> _DOCUMENT SECTION_
Segment Open

Richard Phillips: How is David’s health?

Terry Hicks: He looks OK, is very chatty, and he seems to know what he wants to do. He is still being assessed at the moment, of course, so we’re all hoping that he will be alright. He’s getting some exercise and has lost some of the puffy appearance he had in Guantánamo. Apparently there are drugs they used in Guantánamo which produce a fat sort of look.

RP: You attended the last military commission hearing. What was it like?

TH: It was a joke. They asked David a couple of questions and he said he wanted equality. “I’d like the same number of lawyers as the prosecution,” he said, and they responded by sacking two of his lawyers. The whole thing was a farce because the deal had already been done and the prosecution didn’t even know about it.

RP: What’s your response to government claims that David is now an admitted terrorist?

TH: This is totally false. David has pleaded guilty to providing material support for terrorism. There is nothing in the charge that says that he has admitted to being a terrorist. Of course they went very quiet when I challenged them to read the charge sheet and explain where it said he was a terrorist or had carried out terrorist acts. They are simply playing with words.

David has to spend nine months in an Australian jail, but what about the people in charge of the Australian Wheat Board? They supplied millions of dollars in bribes to the Saddam Hussein regime, but nothing has happened to them. Howard says nothing about that.

RP: And your comment on David’s media gag?

Segment Closed

> _WHAT THIS TASK INVOLVES_
Answer these questions from the interview with Terry Hicks above.
(a) How many of David's lawyers does Terry Hicks say were sacked?
(b) What did David plead guilty to?
(c) How long does David have to spend in an Australian jail?

> _DATA BLOCK_
Segment Open

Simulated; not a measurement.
{"formula": "In2TeSe2", "space_group": "C2/m", "property": "Seebeck coefficient against doping and temperature", "of": {"carriers": "holes"}, "method": {"name": "Boltzmann equation at a constant relaxation time, on HSE06's bands with spin–orbit coupling, as our own script fitted them to its levels and r²SCAN's", "program": "The DFT code and BoltzTraP2 26.3.1", "known_error": "In our tests on 16 doped crystals with gaps under 1 eV in r²SCAN, it missed 66 measured coefficients by 20 μV/K in the median, and nine in ten by under 70."}, "notes": ["BoltzTraP2 interpolated the bands from 336 k-points that symmetry leaves distinct, and misses further points near the edges by about 1 meV.", "Each mass is that of one parabolic band with as many holes and the same conductivity or Seebeck coefficient. Those are of the holes alone, and count the undoped crystal's own among them. The Seebeck mass is null where no such band was found.", "While one sign of carrier conducts, the coefficient depends on how the relaxation time changes with energy, and not on its length. The second set of values has scattering in proportion to the density of states, which in doped crystals missed measurements by more, nearly always falling short, and sometimes had the wrong sign.", "The highest power factor is sought among the dopings of 10¹⁷ to 10²¹ per cm³ that give the coefficient the carriers' own sign, and leave the Fermi level within 0.5 eV of the gap.", "Doping only moves the Fermi level in the static crystal's bands, which is crude at 10²¹ per cm³. Phonon drag and polarons are left out, and whether the crystal can be so doped or so heated isn't calculated.", "The remaining notes are on the crystal's structure and ground state.", "Without spin–orbit coupling, a narrow gap in r²SCAN+rVV10 of a compound of Sb, Te, Hg or Tl can be too wide as well as too narrow."], "caution": "Some of these results are doubtful; see the notes after them.", "values": {"net_doping_per_cm3": [1e+18, 1e+19, 1e+20, 1e+21], "seebeck_coefficient_microvolt_per_K": {"300 K": [531, 333, 136, -6], "600 K": [584, 386, 186, 19], "900 K": [412, 417, 221, 53]}, "seebeck_coefficient_with_scattering_by_density_of_states_microvolt_per_K": {"300 K": [518, 320, 128, -49], "600 K": [568, 370, 170, -37], "900 K": [165, 389, 196, -9]}, "seebeck_coefficient_by_axis_microvolt_per_K": {"best conducting": {"300 K": [531, 332, 135, -13], "600 K": [582, 384, 184, 6], "900 K": [476, 414, 216, 40]}, "second": {"300 K": [539, 341, 145, 31], "600 K": [600, 402, 205, 74], "900 K": [261, 443, 253, 104]}, "third": {"300 K": [479, 283, 119, 86], "600 K": [622, 435, 263, 136], "900 K": [-544, 463, 352, 180]}}, "conductivity_over_relaxation_time_1e18_per_ohm_m_s": {"300 K": [0.052, 0.52, 5.0, 21], "600 K": [0.046, 0.46, 4.4, 20], "900 K": [0.048, 0.38, 3.6, 19]}, "conductivity_over_relaxation_time_by_axis_1e18_per_ohm_m_s": {"best conducting": {"300 K": [0.14, 1.4, 14, 55], "600 K": [0.13, 1.2, 12, 51], "900 K": [0.12, 1.0, 9.5, 46]}, "second": {"300 K": [0.012, 0.12, 1.2, 8.1], "600 K": [0.012, 0.12, 1.2, 8.3], "900 K": [0.016, 0.11, 1.0, 8.0]}, "third": {"300 K": [0.00092, 0.0087, 0.061, 1.4], "600 K": [0.00074, 0.0074, 0.072, 1.4], "900 K": [0.0056, 0.0097, 0.096, 1.5]}}, "undoped_seebeck_coefficient_microvolt_per_K": {"600 K": -341, "900 K": -237}, "undoped_seebeck_coefficient_with_scattering_by_density_of_states_microvolt_per_K": {"600 K": -666, "900 K": -388}, "undoped_seebeck_coefficient_by_axis_microvolt_per_K": {"best conducting": {"600 K": -105, "900 K": -83}, "second": {"600 K": -661, "900 K": -436}, "third": {"600 K": -904, "900 K": -682}}, "undoped_conductivity_over_relaxation_time_1e18_per_ohm_m_s": {"600 K": 0.001, "900 K": 0.035}, "undoped_conductivity_over_relaxation_time_by_axis_1e18_per_ohm_m_s": {"best conducting": {"600 K": 0.002, "900 K": 0.07}, "second": {"600 K": 0.00056, "900 K": 0.018}, "third": {"600 K": 0.00051, "900 K": 0.016}}, "undoped_carriers_of_each_sign_per_cm3": {"600 K": 6800000000000000.0, "900 K": 3.1e+17}, "fermi_level_below_the_valence_band_top_eV": {"300 K": [-0.1, -0.04, 0.04, 0.29], "600 K": [-0.25, -0.13, 0.01, 0.26], "900 K": [-0.41, -0.24, -0.05, 0.24]}, "conductivity_mass_in_electron_masses": {"300 K": [0.54, 0.55, 0.56, 1.3], "600 K": [0.61, 0.62, 0.64, 1.4], "900 K": [0.75, 0.75, 0.79, 1.5]}, "seebeck_mass_in_electron_masses": {"300 K": [1.3, 1.3, 1.1, null], "600 K": [1.0, 1.0, 0.92, 0.31], "900 K": [0.87, 0.87, 0.83, 0.59]}, "highest_power_factor_over_relaxation_time_1e10_W_per_m_K2_s": {"300 K": 9.8, "600 K": 15, "900 K": 18}, "doping_at_that_power_factor_per_cm3": {"300 K": 6e+19, "600 K": 1e+20, "900 K": 1e+20}, "seebeck_coefficient_at_that_power_factor_microvolt_per_K": {"300 K": 175, "600 K": 183, "900 K": 189}, "gap_of_these_bands_eV": 0.91}, "structure": {"cell": {"a": 20.822, "b": 4.094, "c": 6.855, "beta": 93.17}, "sites": [["In", "4i", 0.1149, 0, 0.4701], ["In", "4i", 0.3468, 0, 0.9632], ["Te", "4i", 0.2291, 0, 0.2601], ["Se", "4i", 0.0944, 0, 0.8339], ["Se", "4i", 0.4425, 0, 0.7037]], "relaxed_in": "r²SCAN+rVV10", "starting_structure": "a calculated one from the Alexandria database"}, "ground_state": {"method": "r²SCAN+rVV10", "program": "dft", "energy_above_hull_meV_per_atom": 43, "magnetic_order": "none"}, "notes_on_the_results": {"notes": ["The bands are r²SCAN's, corrected by a fit to HSE06's own levels at 36 k-points. Near the edges the fit misses a point that is left out of it by about 3 meV, on average.", "The bands have a gap of 0.91 eV, against a gap of 0.67 eV in r²SCAN with spin–orbit coupling. HSE06 was made self-consistent on a thin k-mesh, which can widen a narrow gap by about 0.05 eV.", "Within 0.3 eV of their top, the valence bands have maxima at the zone-boundary point k = (1, 0, 0) (one valley). Here k is in the reciprocal axes of the conventional cell. Valleys with a barrier of under 15 meV between them count as one.", "The undoped crystal's own electrons and holes change the coefficient by 10 μV/K or more up to 10¹⁸ per cm³ at 900 K, and the second set's often at heavier doping and lower temperature too. Those values hang on the gap, and on giving electrons and holes the same relaxation time.", "The undoped values hang on the gap, and the coefficient above all on the assumption that electrons and holes have the same relaxation time. At 600 K they hold only for a perfect crystal, since a real one's defects can outnumber so few carriers. At 300 K the gap is too wide for the sums to give them.", "The values without an axis are for grains of all orientations side by side. In so low a symmetry the axes are the conductivity's principal ones, which are found anew at each doping and temperature. It can conduct under 5% as well along the third as it does at best, so the coefficient there is of little use, and a few carriers of the other sign can set it.", "The remaining notes are on the crystal's structure and ground state.", "Another structure of this formula, one built by analogy with a form of Ga₂TeSe₂, in space group I4_1md, lies 34 meV per atom below the crystal."]}, "run_times": {"this_property": ["r²SCAN single point, 2 runs (10 atoms): 11 s (36 k-points) and 20 s (144 k-points) on 4 vCPUs (AMD EPYC).", "r²SCAN single point with band energies (10 atoms, 100 k-points, bands at 130 k-points): 12 s on 16 vCPUs (AMD EPYC).", "r²SCAN single point with band energies, 2 runs (10 atoms, 100 k-points): 18 s (bands at 21 k-points) and 18 s (bands at 10 k-points) on 4 vCPUs (AMD EPYC).", "r²SCAN+SOC single point with band energies, 8 runs (10 atoms, 60 k-points): from 14 s (bands at 6 k-points) to 36 s (bands at 68 k-points) on 16 vCPUs (AMD EPYC), summing to 3.4 min.", "Gaussian-process model of a hybrid's correction to the bands, 3 runs: 1 s each on 4 vCPUs (AMD EPYC), summing to 3 s.", "HSE06+SOC single point with band energies, 2 runs (10 atoms, 15 k-points, light settings): 2.1 min (bands at 12 k-points) and 2.2 min (bands at 18 k-points) on 16 vCPUs (AMD EPYC).", "BoltzTraP2, band interpolation and Boltzmann transport (10 atoms, 8 bands, 336 irreducible k-points): 12 s on 4 vCPUs (AMD EPYC).", "BoltzTraP2, band interpolation and search for valleys (10 atoms, 8 bands, 336 irreducible k-points): 9 s on 4 vCPUs (AMD EPYC).", "Together these used 2.2 vCPU-hours."]}}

Segment Closed

> _RESULT_
(a) Two.
(b) Providing material support for terrorism.
(c) Nine months.